Cut the bell peppers in half, remove the seeds and stems, and then slice the peppers into 1/2-inch-wide strips and then cut the strips in half so they’re about 1 1/2 inches long. Cut the onion into chunks or strips the same size as the peppers.

In a large bowl, beat the eggs with a whisk and season with half the salt and half the black pepper.

In a large skillet over medium-high heat, heat the oil until it starts to dance. Add the peppers and onion along with the remaining salt and black pepper. If you don’t care for your vegetables to be blackened at the edges, turn the heat down to medium or medium-low. Cook until the veggies are your desired tenderness, 5 to 10 minutes. Your entire house will smell like peppers and onions—and that’s a good thing.

Turn the heat down to medium if you haven’t already. If you want a richer pepper and egg sandwich, add 2 tablespoons butter to the skillet and let it melt.

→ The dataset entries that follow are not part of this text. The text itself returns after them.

[vdW-DF-cx] Ge₂BiGaTe₅ (space group R3m, No. 160), neutral Biᵢ center, 36 atoms/cell: average DOS within approximately ±0.4 eV of the Fermi level = 0.330 states/eV per atom
[DFT-PBEsol] TaFe₄In (space group F-43m, No. 216), neutral Nᵢ center, vs. pure elements, 24 atoms/cell: energy of formation = 0.40 eV
[DFT-r2SCAN] LuPo (110) surface (space group Fm-3m, No. 225), 13.0 Å thick: average DOS within approximately ±0.2 eV of the Fermi level = 0.753 states/eV per atom
[DFT-r2SCAN] Ba₃Ti₂S₇ (space group I4/mmm, No. 139), neutral V_{Ti} center, 24 atoms/cell: average outward relaxation of the first-neighbor shell around the defect = 0.045 Å, largest displacement of a host atom = 0.140 Å
[EAM (force field)] face-centered cubic Ag (311) surface, 8.6 Å thick: E_surf = 0.76 J/m^2; vs measured: Ag (Fm-3m): mean surface energy 1.14 J/m²
[DFT-r2SCAN] Co₂CuAg₄Al (space group P4mm, No. 99): total magnetic moment per atom = 0.36 Bohr magnetons per atom
[DFT-r2SCAN] CaAgAuSiS4 (space group C2): photon energy at which the absorption coefficient reaches 10 μm⁻¹ = 3.072 eV, reflectance (589 nm) = 21.23 %, n(589 nm) = 2.709, absorption index k at 589 nm = 0.028, n(193 nm) = 2.229, absorption index k at 193 nm = 1.658
[optB86b-vdW] ordered Sr₀.₅Ca₀.₅IrSi (space group P4mm, No. 99), neutral V_{Sr} center, 24 atoms/cell: average DOS within approximately ±0.4 eV of the Fermi level = 0.488 states/eV per atom
[DFT-r2SCAN] ordered AlAs₀.₅Sb₀.₅ (space group R-3m, No. 166): average DOS within approximately ±0.4 eV of the Fermi level = 0.318 states/eV per atom
[r²SCAN+SOC] SnGe9 (space group I-4m2), Si substituting for Sn, 1 in 5: average DOS within approximately ±0.4 eV of the Fermi level = 0.024 states/eV per atom
[DFT-PBEsol] La₂YIn₃Te₆ (space group C2/m, No. 12): formation enthalpy = -0.98 eV atom⁻¹
[PET-MAD-S 1.6 (machine-learned potential)] Sr₂Ga₆Al₇Si (space group P1, No. 1), mid pair: defect pairing energy (negative when pairing is favourable) = -0.127 eV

Calculated properties

- ZnMoO4 [P21/c, #14], vanadium incorporated on the Mo sublattice, 1 out of 4: GGA-PBEsol substitution energy E_sub 1.18 eV
- MgTiZn2 [Fm-3m, #225]: r²SCAN+D3(BJ) density of states within about 0.2 eV of the Fermi energy 0.481 states/eV per atom, ⟨v_F⟩ 3.814 10⁵ m/s
- Ba4Mg5Y(110) slab [P4/mmm, #123], t_film = 11.6 Å: optPBE-vdW density of states within about 0.2 eV of the Fermi energy 1.183 states/eV per atom
- TiSi3O8 [P3m1, #156]: BEEF-vdW (remark: doubtful: it includes the strain energy of another functional's geometry) ΔE_mix vs. P63/mmc SiO2 and P63/mmc TiO2 26.32 meV per atom
- W3Si5C8 [Cm, #8], Al incorporated on the Si sublattice (site 5 of 5), 1 out of 10: WC density of states within about 0.4 eV of the Fermi energy 0.208 states/eV per atom
- La6RhCo2(11-20) slab [P-31m, #162], t_film = 13.9 Å: r²SCAN work function φ 2.57 eV
- Gd3CuO6 [P-1, #2]: LDA+U+SOC largest local spin magnetic moment μ_spin 6.811 μ_B, max. abs. orbital moment on a single atom 0.014 μ_B
- Al3AsSb2(100) slab [I-4m2, #119], t_film = 6.4 Å: HISS calculated band-gap energy 0.71 eV
- Mg3La4Sc(110) slab [P4/mmm, #123], t_film = 5.5 Å: HSE calculated band-gap energy 0.00 eV
- ordered SrTa0.5Nb0.5O3 [P4/mmm, #123], neutral Nb on the Ta site, supercell size: 40 atoms, reference: pure elements: HSE (remark: doubtful: it includes the strain energy of another functional's geometry) E_f 0.20 eV
- MgAg3ZnGa(001) slab [P21/m, #11], t_film = 8.9 Å: rMS-RPBEl (remark: doubtful: it includes the strain energy of another functional's geometry) surface energy σ 0.73 J/m²
- Ga2AsSb [Cm], Cd substituting for Ga (site 8 of 8), 1 in 24: GGA-PBEsol cell length a 13.87 Å, cell length b 4.129 Å, lattice parameter c 14.53 Å, average distance from the impurity site to the 4 nearest atoms 2.666 Å, relative variation of the volume per atom 0.226 %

DFT results

[DFT (PBEsol)] InGa₄P₂Sb₃ in R3m, rhombohedral (remark: without LO-TO splitting): highest zone-center phonon = 347 cm-1
[DFT (PBEsol)] MoFe₂AlN in P4/mmm, tetragonal (remark: without LO-TO splitting): highest zone-center phonon = 607 cm-1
First-principles data

## Ga₃InY₂N₆ (space group No. 157)
PBEsol results
atomic volume: 14.1 Å³/atom

## In2Ga2PAs3 (space group C2)
PBE results
atomic volume: 25.7 Å³/atom

## Mo₃TiCN₃ (space group No. 156)
MACE-MPA-0 (machine-learned potential) results
atomic volume: 10.1 Å³/atom

## baddeleyite-type TiO2 (space group P21/c)
PET-MAD-S 1.6 (machine-learned potential) results
atomic volume: 9.8 Å³/atom
experiment: volume = 8.68 Å³/atom (diffraction)

## CuPt-ordered Ga₂PAs
LDA results
atomic volume: 20.9 Å³/atom

## B1 aluminium nitride
PBE results
atomic volume: 8.5 Å³/atom
experiment: AlN (P63mc): volume = 10.43 Å³/atom (diffraction)

## Al₄As₃F₃ (space group No. 8)
PBE results
atomic volume: 18.6 Å³/atom

## NaBiAsBr (space group R3m)
PBE+D3(BJ) results
atomic volume: 27.7 Å³/atom

## TaSiC₂ (space group No. 156)
PBE results
atomic volume: 12.5 Å³/atom

## AlMg (space group No. 51)
CHGNet 0.3.0 (machine-learned potential) results
atomic volume: 19.4 Å³/atom

## Rb2ClI (space group P4/mmm)
revPBE+D3(BJ) results
atomic volume: 36.6 Å³/atom

## Ti₂TaHfO₈ (space group No. 12)
SevenNet-0 (machine-learned potential) results
atomic volume: 11.6 Å³/atom

## pyrite-type palladium difluoride
PBEsol results
atomic volume: 12.2 Å³/atom
experiment: PdF2 (P42/mnm): volume = 13.87 Å³/atom (diffraction)

## PbSn₃S₄ (space group No. 221)
LDA results
atomic volume: 23.4 Å³/atom

## NiH (space group Fm-3m)
PBEsol results
atomic volume: 6.2 Å³/atom

## B2 AgMg
PBEsol results
atomic volume: 17.7 Å³/atom
experiment: volume = 17.64 Å³/atom (diffraction)

## Zr₂Hf₂CN₃ (space group No. 65)
PET-OMAD-S (machine-learned potential) results
atomic volume: 11.8 Å³/atom

## TiHf₃N₄ (space group No. 8)
SevenNet-l3i5 (machine-learned potential) results
atomic volume: 11.3 Å³/atom

## Pd₃Pt₂ (space group No. 71)
EAM (force field) results
atomic volume: 14.7 Å³/atom

## ZnMgO₂ (space group No. 115)
PET-MAD-S 1.6 (machine-learned potential) results
atomic volume: 11.8 Å³/atom

## zinc monoxide (ZnO) (space group No. 216)
r²SCAN results
atomic volume: 11.8 Å³/atom
experiment: ZnO (P63mc): volume = 11.90 Å³/atom (298 K, diffraction)

## PtNi2 (space group P2/m)
PET-OMat-S (machine-learned potential) results
atomic volume: 12.6 Å³/atom

## InTiF4 (space group P-43m)
SevenNet-0 (machine-learned potential) results
atomic volume: 24.9 Å³/atom

## Ga6Al2In4As3Sb9 (space group Cm)
r²SCAN results
atomic volume: 29.3 Å³/atom

## SnGe₃ (space group No. 156)
LDA results
atomic volume: 24.5 Å³/atom

## MoZr₂WSe₈ (space group No. 25)
rev-vdW-DF2 results
atomic volume: 22.6 Å³/atom

## V₂WTiGe₈ (space group No. 21)
PBE results
atomic volume: 15.4 Å³/atom

## LiAlO2 (space group Pna21)
PBEsol results
atomic volume: 10.1 Å³/atom
experiment: LiAlO2 (P41212): volume = 10.52 Å³/atom (diffraction)

## Hf₄Zr₂C₅N (space group No. 5)
PBE results
atomic volume: 12.6 Å³/atom

## PtSn4 (space group Ccce)
PET-OMat-S (machine-learned potential) results
atomic volume: 24.8 Å³/atom
experiment: volume = 23.39 Å³/atom (diffraction)

## L12 cerium trialuminide
PBEsol results
atomic volume: 19.8 Å³/atom

## Hf₂SiGeO₈ (space group No. 42)
PBEsol results
atomic volume: 24.6 Å³/atom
Computed values

1. I41/amd Sn(110) on Pm-3m Ti3InN(100), fit 3: r2SCAN+rVV10 W_sep 2.30 J m-2, minimum atom–atom distance between film and substrate 2.73 Å, ΔΦ (Sn relative to Ti3InN) 0.934 eV
2. SrCuAs(10-10) (P63/mmc)/BaSnO3(110) (Pm-3m) interface, lattice match 3: r2SCAN+rVV10 W_sep 1.35 J m-2, minimum atom–atom distance between film and substrate 2.36 Å, potential step due to the interface dipole -0.896 eV
3. Co2FeGa(110) (Fm-3m)/Co2FeAl(110) (Fm-3m) interface: r2SCAN+rVV10 W_sep 5.39 J m-2, minimum atom–atom distance between film and substrate 2.45 Å, ΔΦ (Co2FeGa relative to Co2FeAl) -0.131 eV
4. BeS(110) (F-43m)/Ba2OTe(001) (P4/nmm) interface: r2SCAN+rVV10 W_sep 0.444 J m-2, minimum atom–atom distance between film and substrate 2.64 Å, potential step due to the interface dipole 1.44 eV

Add the beaten eggs to the skillet and cook, stirring almost continuously with a fork or spatula, until they’re sorta fluffy and scrambled but still a little soft, 2 to 4 minutes. (Because the eggs are scrambled with vegetables, they’re not going to be as fluffy as they may be if you made them in a skillet by themselves. That’s okay. It’s not about looks. Just wait’ll you taste it.)

Remove from the heat and, if desired, sprinkle with cheese.

Cut the loaf of bread in half lengthwise and open it. Cut the loaf crosswise into three 5- to 6-inch portions. Using your fingertips, scoop out some of the bread from the crust to make space for the peppers and eggs and reserve the bread for bread crumbs another day. If desired, slather the cut sides of the bread with the remaining 2 tablespoons butter.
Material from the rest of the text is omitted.